Like most of the other mews on the estate, Brook's Mews originally had a narrow main entrance, but its general spaciousness nevertheless made it vulnerable to the instrusion of commerce and light industry. As the mews buildings tended to become separated from the houses in Brook Street and Grosvenor Street the Estate took particular care in its leases to guard against undesirable uses, and by the end of the nineteenth century the list of restricted trades there was as long as anywhere on the estate. (fn. 1)
From an early date, however, besides two public houses, there was also a builder's yard and workshops on the north side at the corner with Avery Row. The ground here was part of a large plot which had been leased, together with No. 39 Brook Street, in 1723 to Thomas Phillips, the well-known carpenter. (fn. 2) Phillips lived at No. 39 from 1723 until his death in 1736 and probably used the extensive back premises for his business. He appears to have been succeeded in this by his nephew John Phillips, another master carpenter of note, (fn. 3) who was the rated occupant of No. 39 Brook Street from 1741 to his death in 1775. The main building at the rear was evidently a carpenters' workshop, measuring some 55 by 25 feet, its long side to the mews being entirely lined with windows. At the corner was a small office building which was two rooms deep and had two storeys and a cellar, and elsewhere there were a number of store rooms. (fn. 4)
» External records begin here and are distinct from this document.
Properties predicted by machine learning for materials that may not exist (not first-principles results):

At the ML-r2SCAN shifted to the HSE06 gap level, Ce2InK3S6 (space group C2/m, #12) shows a n at 589 nm of 2.1.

Properties predicted by machine learning for real and hypothetical materials (not calculations)

At the ML-r2SCAN level, OW₂YZr (P4/mmm) shows an interband ε2 (2 eV) of 20.9.

At the ML-r2SCAN level, Mg6Ge2N (Fm-3m) shows an interband ε2 (2 eV) of 22.2.

According to ML-r2SCAN, C₂Cr₂Ge₉Nb₂₂ (Cmmm) has an interband ε2 (2 eV) of 25.0.

According to ML-r2SCAN+rVV10, SSnSr₂ (R3̄m) has an interband ε2 (2 eV) of 6.22.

BeCuYZn (space group No. 216) by ML-DFT (r2SCAN) -> ω_p 5.23 eV
Dy12Li8Rb3S22 (space group No. 139) by ML-hybrid DFT (HSE06) (remark: 4f levels left out) -> estimated band gap E_g 0.00 eV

Output of a DFT surrogate.

Calculations on a (30-32)-oriented La<sub>6</sub>RhSn<sub>2</sub> surface (space group P-62m) with ML-r2SCAN yield a surface formation energy of 0.81 J m⁻².
Calculations on a vacant sulfur site in Ba<sub>2</sub>ThTiS<sub>6</sub> (space group Fm-3m) with ML-HSE06 (remark: further charges may be stable) yield a charge-state transition level (0/+) referenced to the VBM of 1.55 eV.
Predictions of a model fitted to DFT (not simulated directly)

[ML-r2SCAN+rVV10] Al3P3PtSe14 (space group R32) (remark: without LO-TO splitting): maximum zone-center phonon frequency (no LO-TO splitting) = 494 cm-1
[ML-r2SCAN+U] Mn5V4O12 (space group C2/c): average electron effective mass = 8.4 mₑ
[ML-r2SCAN+rVV10 with HSE06 band edges] ZrRh3(100) [Pm-3m] contact to InP(110) [F-43m] (remark: this method failed a lab check): n-type Schottky barrier = 0.40 eV
[ML-HSE06 hybrid DFT] ZnNi3O7 (space group R-3): ion-clamped dielectric constant = 7.44
[ML-r2SCAN with HSE06's shift] a-(La2O3)0.329(HfO2)0.386(Nb2O5)0.1(TiO2)0.186 (remark: a learned potential made the glass; this method failed a lab check): predicted Tauc gap = 4.60 eV
[ML-r2SCAN+U] Mg2MnO4 (space group P4122): bulk modulus B_0 = 163 GPa
[ML-r2SCAN+rVV10] Rb4CeY2Sc2PaSe12 (space group C2), neutral Y monovacancy, yttrium-rich environment: defect formation enthalpy ΔH_f = 6.28 eV
[ML-HSE06 hybrid DFT] Y3TiO5(OH)3 (space group Cm): predicted energy band gap = 5.52 eV
[ML-r2SCAN+rVV10] Pb(111)/NbC(001) (rock salt structure) stack (remark: this method failed a lab check): work of separation W_sep = 1.01 J m-2
[ML-HSE06 hybrid DFT] CsYMnS3 (space group Cmcm): predicted energy band gap = 3.20 eV
[ML-r2SCAN with HSE06 band edges] Au2Bi on SiGe(001) (remark: this method failed a lab check): n-type Schottky barrier = 0.79 eV
[ML-r2SCAN meta-GGA] Lu3Mo on top of a-HfO2 (remark: a learned potential made the glass; this method failed a lab check): gate electrode EWF = 3.29 eV
[ML-r2SCAN+rVV10] SrWO4(101) [I41/a] on a TiIr3(111) [Pm-3m] substrate (remark: this method failed a lab check): work of separation W_sep = 1.19 J m-2
[ML-G0W0 with spin-orbit coupling] GeSbSe (space group C2/m): predicted energy band gap = 0.71 eV
[ML-r2SCAN meta-GGA] YMg11Pd (space group C2/m): shear modulus G = 28.1 GPa
[ML-r2SCAN meta-GGA] Cu2ZnInSe4 (space group I-42m): Drude plasma frequency = 2.72 eV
ML estimates (not calculations)

According to ML-r²SCAN, the (110) surface of sodium mercury indium oxide Na$_{3}$HgInO (Cmcm) has a work function of 2.59 eV.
Machine-learning estimates (not calculations):

- CuIn$_{3}$Tl$_{3}$Np$_{4}$RbSe$_{12}$ (P2$_{1}$/c, monoclinic): ML-r2SCAN+rVV10 shifted to the HSE06 gap refractive index at 589 nm (along c) 3.25
- Pb$_{3}$Hg$_{3}$Am$_{2}$O$_{12}$ (P3$_{2}$21, trigonal): ML-r2SCAN cohesive energy with spin-orbit coupling 3.64 eV/atom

John Phillips's executors sub-let the yard to John Armstrong, a carpenter and builder. He was in possession by 1790 (fn. 5) but may have been established there earlier, for in 1799 he was stated to have made a number of additions within the previous twelve years. These consisted mostly of sheds for storing timber and a saw pit, but he may also have built another storey over and otherwise altered the workshop, which is described as two-storeyed in a plan of 1802. (fn. 6) In 1799 Armstrong entered into partnership with Jeffry Wyatt (later Sir Jeffry Wyatville), who was shortly afterwards to occupy and remodel No. 39 Brook Street (see page 22). Armstrong died in 1803 but Wyatt continued with the builder's business for several years, operating partly from Avery Row and Brook's Mews but mainly from other premises in Pimlico. (fn. 7) At some time during the nineteenth century the buildings in Brook's Mews were replaced by coach-houses and stables, (fn. 8) and these have in turn been rebuilt again, one (No. 52) as a builder's workshop (see below). (fn. c1)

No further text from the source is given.